Crypto Briefing previously reported that Lido co-founders Konstantin Lomashuk and Vasiliy Shapovalov, along with venture capital firm Paradigm were secretly funding Symbiotic. The protocol is a direct competitor to EigenLayer, although it has key differences in terms of the security model. Notably, Symbiotic allows the use of a number of ERC-20 tokens and is not limited to ETH and staked Ether derivatives (such as Lido’s stETH).

According to its announcement, Symbiotic aims to address the challenges faced by decentralized networks in ensuring adequate security and incentivizing infrastructure operators to adhere to protocol rules. By introducing a neutral coordination layer, Symbiotic enables networks to leverage the security of existing ecosystems, providing a streamlined and safe path to decentralization for projects at various stages of development.

One of the standout features of Symbiotic is its highly flexible and modular design, which grants networks unparalleled control over their restaking implementation. Network builders can customize critical aspects such as collateral assets, asset ratios, node operator selection mechanics, rewards, and slashing mechanisms. This adaptability allows participants to opt in and out of shared security arrangements coordinated through Symbiotic, ensuring that each network can tailor its security setup to its unique requirements and goals.

Symbiotic’s architecture prioritizes risk minimization through the use of non-upgradeable core contracts deployed on Ethereum. By eliminating external governance risks and single points of failure, the protocol provides a trustless and robust environment for participants. The minimal yet flexible contract design further minimizes execution layer risks, instilling confidence in the platform’s security.

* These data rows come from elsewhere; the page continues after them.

Q: What does BEEF-vdW give for ZrTiPbO2 (space group Cmcm) (remark: doubtful)?
A: The E_f is -1.9 eV/atom.

Q: What does PET-OMat-S (machine-learned potential) give for PbSnS2 (space group R-3m)?
A: The E_f is -0.5 eV/atom.

Task: estimate the hybrid DFT (HSE06) result for In4NPSb2 (space group I-4).
Answer: E_f -0.1 eV/atom

Task: estimate the hybrid DFT (HSE06) result for ZnIn2O2Se2 (space group C2).
Answer: E_f -1.0 eV/atom

In the lab, Li3PO4 (lithiophosphatite) shows a formation enthalpy of -2092 kJ/mol (298 K).
Q: What does hybrid DFT (HSE06) give for Li3PO4 (space group P-43m)?
A: The E_f is -2.4 eV/atom.

Q: What does DFT (PBEsol) give for Nb3ZrTi2N6 (space group P4/mmm)?
A: The E_f is -1.5 eV/atom.

Task: estimate the DFT (r2SCAN) result for HfNbCN (space group P-6m2).
Answer: E_f -1.2 eV/atom

Task: estimate the hybrid DFT (HSE06) result for Ga5Sn (space group Cmmm) (remark: doubtful: it relaxed to a cell whose proportions differ from the given one's by over 8%).
Answer: E_f 0.1 eV/atom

Computed values

At the HSE06 level, Sn-site Cd (Cd_Sn) in tetragonal Ca3Ir4Sn4 in #121 (1 out of 12) shows a near-Fermi-level density of states (DOS, window half-width ≈ 0.4 eV) of 0.393 states/eV per atom.

According to PBEsol, Pt-site Zn (Zn_Pt) (site 3 of 4) in tetragonal Pt9Pd2Au in #123 (1 out of 36) has a near-Fermi-level density of states (DOS, window half-width ≈ 0.4 eV) of 1.360 states/eV per atom.

According to r²SCAN+SOC, the (11-20) surface plane of rhombohedral CdInSbS in #160 (8.8 Å thick film) has an ionization potential of 5.27 eV.

At the r²SCAN+rVV10 level, an atomically thin sheet of rhombohedral Zr3NbS8 in #166 (2-layer stack) shows a cleaving energy of 0.30 J/m².

According to r2SCAN, Pb substituting for Na (site 1 of 2) in Na2TlSbI6 in R3 (1 in 8) has a total magnetization of the cell of 1 Bohr magnetons and a largest local spin magnetic moment μ_spin of 0.154 Bohr magnetons.

According to PET-MAD-S 1.6 (machine-learned potential), I substituting for Se in rock-salt ScSe in Fm-3m (1 in 16) has a substitution energy E_sub of 2.66 eV.

According to HSE03, monoclinic La6P5S in #12 has a near-Fermi-level density of states (DOS, window half-width ≈ 0.4 eV) of 0.176 states/eV per atom.

According to HSE06, the (101) surface plane of tetragonal YHf4Ru5 in #123 (12.7 Å thick film) has a near-Fermi-level density of states (DOS, window half-width ≈ 0.2 eV) of 0.232 states/eV per atom.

Crystal, Space group, System, Functional, EA [eV]
cubic K2Pt(110) surface, #225, film thickness 10.6 Å, HSE06, 1.8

Another key advantage of Symbiotic is its capital efficiency, achieved through a permissionless, multi-asset, and network-agnostic design. By enabling the restaking of collateral from diverse sources, the protocol can offer scalable and cost-effective security solutions for networks of varying sizes. An evolving cross-network reputation system for operators enhances capital efficiency and trust within the ecosystem, benefiting network builders and participants alike.

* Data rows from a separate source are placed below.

DFT results

compound & symmetry & case & theory & result & lab value \\
\hline
rhombohedral BiFeO3 & R3c & +5.4% shear strain between [0001] and [11-20] & TM & maximum site-projected spin moment 3.772 μB & unstrained BiFeO3 (R3c): ordered moment 3.75 μB (for Fe) \\
MgCoIrSn & F-43m & on the lattice of MgRuIrSn & WC & DOS within ~0.2 eV of EF 0.484 states/eV per atom; average band velocity magnitude at EF 4.171 10⁵ m/s; spin polarization near the Fermi level 44.19 %; maximum site-projected spin moment 0.484 μB & - \\
fcc Ar & Fm-3m & - & r2SCAN+D3(BJ) & energy relative to hcp 0.00 meV/atom & - \\
AsAu2O8P & P-4, no. 81 & - & TM & enthalpy of formation -0.99 eV/atom & - \\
[MS0] Ta₃VPt₄ intermetallic in No. 42 (remark: doubtful: it includes the strain energy of another functional's geometry): energy of mixing from VPt and TaPt in the Pmma structure = -41.40 meV/atom
[RPA@r2SCAN] TaV₃Pt₄ intermetallic in No. 42: energy of mixing from VPt and TaPt in the Pmma structure = -1.181 meV/atom
[MS0] TaVPt₂ intermetallic in No. 12 (remark: doubtful: it includes the strain energy of another functional's geometry): energy of mixing from VPt and TaPt in the Pmma structure = -17.44 meV/atom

Symbiotic’s potential to support a wide array of use cases has already attracted the attention of several notable projects. Ethena, Chainbound’s Bolt, Hyperlane, Marlin’s Kalypso, Fairblock, Ojo, and Rollkit are among the many projects exploring the integration of Symbiotic’s restaking primitives. These collaborations span various domains, including cross-chain asset transfers, zero-knowledge proof marketplaces, and application-specific security requirements, showcasing the protocol’s versatility and broad appeal.

“Symbiotic is a shared security protocol that serves as a thin coordination layer, empowering network builders to control and adapt their own (re)staking implementation in a permissionless manner,” the protocol said.

As Symbiotic enters its bootstrapping phase and begins integrating restaked collateral, the impact of its shared security model could be critical to the decentralized finance sector. With its focus on flexibility, risk minimization, and capital efficiency, Symbiotic has the potential to become a cornerstone of the decentralized economy, empowering networks to achieve greater security and alignment while enabling an inclusive and collaborative ecosystem.